There was a third church, seemingly the most important of those which Palladius is said to have founded, Cell Fine, “the Church of the Tribes,” in which his tablets and certain books and relics which he had brought from Rome were preserved. Here, and perhaps here only, in the place, unknown to us, where his relics lay, was preserved the memory of Palladius, a mere name. Whatever his qualities may have been, he was too short a time in Ireland to have produced a permanent impression. The historical significance of his appearance there does not lie in any slight ecclesiastical or theological successes he may have accomplished. It is significant because it was the first manifestation in Ireland of the authority of Rome. The secular arm of Rome, in days when Rome was mightier—the arm of Agricola, the arm of Theodosius—had never reached the Scottic coast; it was not till after the mother of the Empire had been besieged and despoiled by barbarian invaders that her new spiritual dominion began to reach out to those remote shores which her worldly power had never sought to gain. The coming of Palladius was the first link in the chain which bound Ireland—for some centuries loosely—to the spiritual centre of western Europe.

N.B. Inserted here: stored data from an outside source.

DFT results

According to r²SCAN+rVV10, C₈H₈BrNO₂ (P2₁/c, monoclinic) has an electric field gradient Vzz at N of -9.79 ×10²¹ V/m², a (Vxx − Vyy)/Vzz at the N site of 0.26, an absolute value of eQV_zz/h at the nitrogen nucleus of 4.84 MHz, a max. NQR freq. (N) of 3.95 MHz, an electric field gradient Vzz at Br of 73.2 ×10²¹ V/m² and a (Vxx − Vyy)/Vzz at the Br site of 0.16.
According to r²SCAN+U, orthorhombic NiGdO₃ has an electric field gradient Vzz at Gd of -12.1 ×10²¹ V/m², a (Vxx − Vyy)/Vzz at the Gd site of 0.26, an absolute value of eQV_zz/h at the gadolinium nucleus of 371 MHz and a max. NQR freq. (Gd) of 188 MHz.
According to r²SCAN+U+rVV10, the cesium iron bromide Cs₂Fe₂Br₇ (Cm, monoclinic) has an electric field gradient Vzz at Cs of -4.32 ×10²¹ V/m², a (Vxx − Vyy)/Vzz at the Cs site of 0.46, an absolute value of eQV_zz/h at the cesium nucleus of 0.358 MHz and a max. NQR freq. (Cs) of 0.075 MHz.
At the r2SCAN level, intermetallic CaAg₂Ga₄ (C2/m, monoclinic) shows an electric field gradient Vzz at Ca of -1.13 ×10²¹ V/m², a (Vxx − Vyy)/Vzz at the Ca site of 0.89, an absolute value of eQV_zz/h at the calcium nucleus of 1.12 MHz, a max. NQR freq. (Ca) of 0.219 MHz, an electric field gradient Vzz at Ag of 3.23 ×10²¹ V/m² and a (Vxx − Vyy)/Vzz at the Ag site of 0.31.
At the r2SCAN level, Sr2Ni3ZnAs4 (P-4m2) shows an electric field gradient Vzz at Sr of -1.41 ×10²¹ V/m², a (Vxx − Vyy)/Vzz at the Sr site of 0.95, an absolute value of eQV_zz/h at the strontium nucleus of 10.4 MHz, a max. NQR freq. (Sr) of 1.60 MHz, an electric field gradient Vzz at Zn of -0.07 ×10²¹ V/m² and a (Vxx − Vyy)/Vzz at the Zn site of 0.00.
According to r2SCAN, Sc4CoRh3 (P4/mmm) has an electric field gradient Vzz at Co of 0.81 ×10²¹ V/m², a (Vxx − Vyy)/Vzz at the Co site of 0.00, an absolute value of eQV_zz/h at the cobalt nucleus of 8.19 MHz and a max. NQR freq. (Co) of 1.76 MHz.
At the r2SCAN level, Ba3Ga2HfO8 (P-3m1) shows an electric field gradient Vzz at Ga of -9.66 ×10²¹ V/m², a (Vxx − Vyy)/Vzz at the Ga site of 0.00, an absolute value of eQV_zz/h at the gallium nucleus of 39.9 MHz, a max. NQR freq. (Ga) of 20.0 MHz, an electric field gradient Vzz at Hf of -5.88 ×10²¹ V/m² and a (Vxx − Vyy)/Vzz at the Hf site of 0.00.
At the r²SCAN+rVV10 level, Cs₅BrCl₄ (I4/m, tetragonal) shows an electric field gradient Vzz at Br of -0.88 ×10²¹ V/m², a (Vxx − Vyy)/Vzz at the Br site of 0.00, an absolute value of eQV_zz/h at the bromine nucleus of 6.55 MHz, a max. NQR freq. (Br) of 3.28 MHz, an electric field gradient Vzz at Cl of -0.23 ×10²¹ V/m² and a (Vxx − Vyy)/Vzz at the Cl site of 0.12.
According to r2SCAN, intermetallic HfZrMo₄ (F4̄3m, cubic) has an electric field gradient Vzz at Hf of 0.00 ×10²¹ V/m², an electric field gradient Vzz at Zr of 0.00 ×10²¹ V/m², an electric field gradient Vzz at Mo of 0.92 ×10²¹ V/m², a (Vxx − Vyy)/Vzz at the Mo site of 0.00, an absolute value of eQV_zz/h at the molybdenum nucleus of 0.490 MHz and a max. NQR freq. (Mo) of 0.147 MHz.
According to r2SCAN, TlZnGaO4 (R3m) has an electric field gradient Vzz at Ga of -7.10 ×10²¹ V/m², a (Vxx − Vyy)/Vzz at the Ga site of 0.00, an absolute value of eQV_zz/h at the gallium nucleus of 29.4 MHz and a max. NQR freq. (Ga) of 14.7 MHz.
According to r2SCAN, the sodium cadmium gallium fluoride NaCdGaF₆ (P3̄1c, trigonal) has an electric field gradient Vzz at Na of 0.63 ×10²¹ V/m², a (Vxx − Vyy)/Vzz at the Na site of 0.00, an absolute value of eQV_zz/h at the sodium nucleus of 1.58 MHz, a max. NQR freq. (Na) of 0.789 MHz, an electric field gradient Vzz at Cd of 1.92 ×10²¹ V/m² and a (Vxx − Vyy)/Vzz at the Cd site of 0.00.
According to r2SCAN, intermetallic La₂RuSn₂ (C2/m, monoclinic) has an electric field gradient Vzz at Ru of -4.79 ×10²¹ V/m², a (Vxx − Vyy)/Vzz at the Ru site of 0.68, an absolute value of eQV_zz/h at the ruthenium nucleus of 53.3 MHz and a max. NQR freq. (Ru) of 14.9 MHz.
At the r2SCAN level, the titanium vanadium silicide Ti₂VSi₂ (P4/mbm, tetragonal) shows an electric field gradient Vzz at Ti of -1.22 ×10²¹ V/m², a (Vxx − Vyy)/Vzz at the Ti site of 0.99, an absolute value of eQV_zz/h at the titanium nucleus of 7.26 MHz, a max. NQR freq. (Ti) of 1.39 MHz, an electric field gradient Vzz at V of 1.49 ×10²¹ V/m² and a (Vxx − Vyy)/Vzz at the V site of 0.04.
At the r2SCAN level, intermetallic Ba₂LaMg₉ (R3̄m, rhombohedral) shows an electric field gradient Vzz at Ba of -4.66 ×10²¹ V/m², a (Vxx − Vyy)/Vzz at the Ba site of 0.00, an absolute value of eQV_zz/h at the barium nucleus of 26.6 MHz, a max. NQR freq. (Ba) of 13.3 MHz, an electric field gradient Vzz at La of 1.96 ×10²¹ V/m² and a (Vxx − Vyy)/Vzz at the La site of 0.00.
According to r2SCAN, intermetallic LaSn₂ (Cmmm, orthorhombic) has an electric field gradient Vzz at La of 4.21 ×10²¹ V/m², a (Vxx − Vyy)/Vzz at the La site of 0.98, an absolute value of eQV_zz/h at the lanthanum nucleus of 21.0 MHz and a max. NQR freq. (La) of 4.03 MHz.
According to r2SCAN, Zr5Ge2Sb (I4/mcm) has an electric field gradient Vzz at Ge of 8.66 ×10²¹ V/m², a (Vxx − Vyy)/Vzz at the Ge site of 0.46, an absolute value of eQV_zz/h at the germanium nucleus of 41.0 MHz, a max. NQR freq. (Ge) of 6.72 MHz, an electric field gradient Vzz at Sb of 6.22 ×10²¹ V/m² and a (Vxx − Vyy)/Vzz at the Sb site of 0.00.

But when, seeking vainly for traces of this first comer in the vales of the children of Garrchu or on the holy hill of Donard, we see the memorials in earth and stone of days before Palladius, we are reminded that, if his coming is significant, it is a fact more important still that no secular messengers of Rome had come before him. The superstitious and primitive customs of the island were protected and secured, pure and uncontaminated, by the barrier of sundering seas. If one of the early Roman Emperors had annexed Ireland to their British provinces, ideas of city life and civil government and administration would have been introduced which might have proved a more powerful solvent than Christianity of Celtic and Iberian barbarism. A Roman colonia, a number of Roman towns with municipal organisation, might, in a couple of hundred years, have produced a greater change in civilisation than all the little clerical communities which sprang up in the three or four centuries after the coming of Palladius. It would have been the task of the Roman government to put an end to the incessant petty wars between the kingdoms and tribes, pacisque imponere morem. But the absence of such civilising influence protected and preserved the native traditions, and the curiosity of those who study the development of the human mind may be glad that Ireland lay safe and undisturbed at the end of the world, and that Palladius, nearly a hundred years after the death of Constantine, was the first emissary from Rome.